Haloti Ngata is the centerpiece of the Ravens defense.
The veteran defensive lineman has been to four straight Pro Bowls and is widely considered one of the most dominant defenders in the NFL.
But as Ngata looks at his play through the first half of the Ravens' season, he wants to see increased production from himself.
"I feel like I can do more," he said. "Just because we're losing, I think a lot of guys start looking at themselves asking, 'What can I do?'"
Ngata's eighth season in Baltimore has been relatively quiet. At times* *he has been a force in the middle of the defense, but at other times opponents have neutralized him and been able to run on the Ravens.
Ngata routinely takes on double teams up front, and has 26 tackles and 1.5 sacks this year.
"Every single play you're going to get doubled-teamed as a nose guard, but Haloti can handle it, and he's playing well," Head Coach John Harbaugh said. "And I think Haloti can be even more dominant. I would consider him a dominant player.
"I want him to be a game-wrecker in there every single play."
Ngata has shown flashes of that game-wrecking ability, but he has not been able to consistently disrupt plays in the backfield the way he has in previous seasons.
According to the statistical analysis website Pro Football Focus, Ngata ranks as the 26th best defensive tackle/nose tackle in the NFL this season. Ngata ranked 14th in the same category in 2011 and fourth in 2010. Last year Ngata played more defensive end, and he ranked as the NFL's 11th best defensive end, according to PFF.
Ngata is one of the Ravens' leaders and highest-paid players (reportedly carries an $11.5 million cap hit), and he has to balance the responsibility of being one of the team's best players, while also simply playing his role within the defense.
"That can also be a trap, because you don't want to do too much to where you're doing two jobs instead of trying to do your own job," Ngata said. "I just try to be more dominant in my position instead of trying to do too much."
This offseason the Ravens decided to build around Ngata on their front. They signed veterans Chris Canty and Marcus Spears (who has since been released), and also drafted Brandon Williams in the third round. The additions allowed Ngata to play more inside at nose tackle than he has done in recent years, where he has admittedly felt more comfortable.

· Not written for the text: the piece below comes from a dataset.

Simulation summary

When ScCd₂CuTe₄ (Ama2, no. 40) is calculated with GGA-PBEsol, the hole effective mass mh* harmonically averaged over directions is 0.250 m₀ and the total energy with respect to the I-42m-ordered phase is 8.152 meV/atom. We ran r2SCAN+D4 on C4O2Se4 (P21/c) (-0.75% biaxial strain in the (010) plane) and found that its hole effective mass mh* harmonically averaged over directions is 2.999 m₀, its E_strained − E_unstrained is 0.294 meV/atom and its avg. in-plane stress (+ = tension) is -0.351 GPa.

The Ravens have also used a steady rotation of defensive linemen this season to help keep Ngata fresh and avoid the injuries that have plagued him in the past. He has dealt with an elbow injury this season, but has not missed any games.
"It's been good so far," Ngata said. "I feel better in the fourth quarter than I did last year, just because playing end I think tires me out more than being inside. So, I definitely feel stronger in the fourth quarter."
As an interior defensive lineman, Ngata does not get much glory in the trenches. Ngata has never been a player to generate impressive numbers or high sack totals – his career high is 5.5 sacks in a season – and his role is often to occupy blockers and free up linebackers to make tackles.
That role fits Ngata's soft spoken demeanor, but he also understands that the Ravens likely need a big second half from him to get their season back on track.
"I don't like all of the attention, but if I have to be [in the spotlight], then I will be," he said. "Being a nose guard, I love playing football and whatever they need me to do to try to win games, that's what I'll do."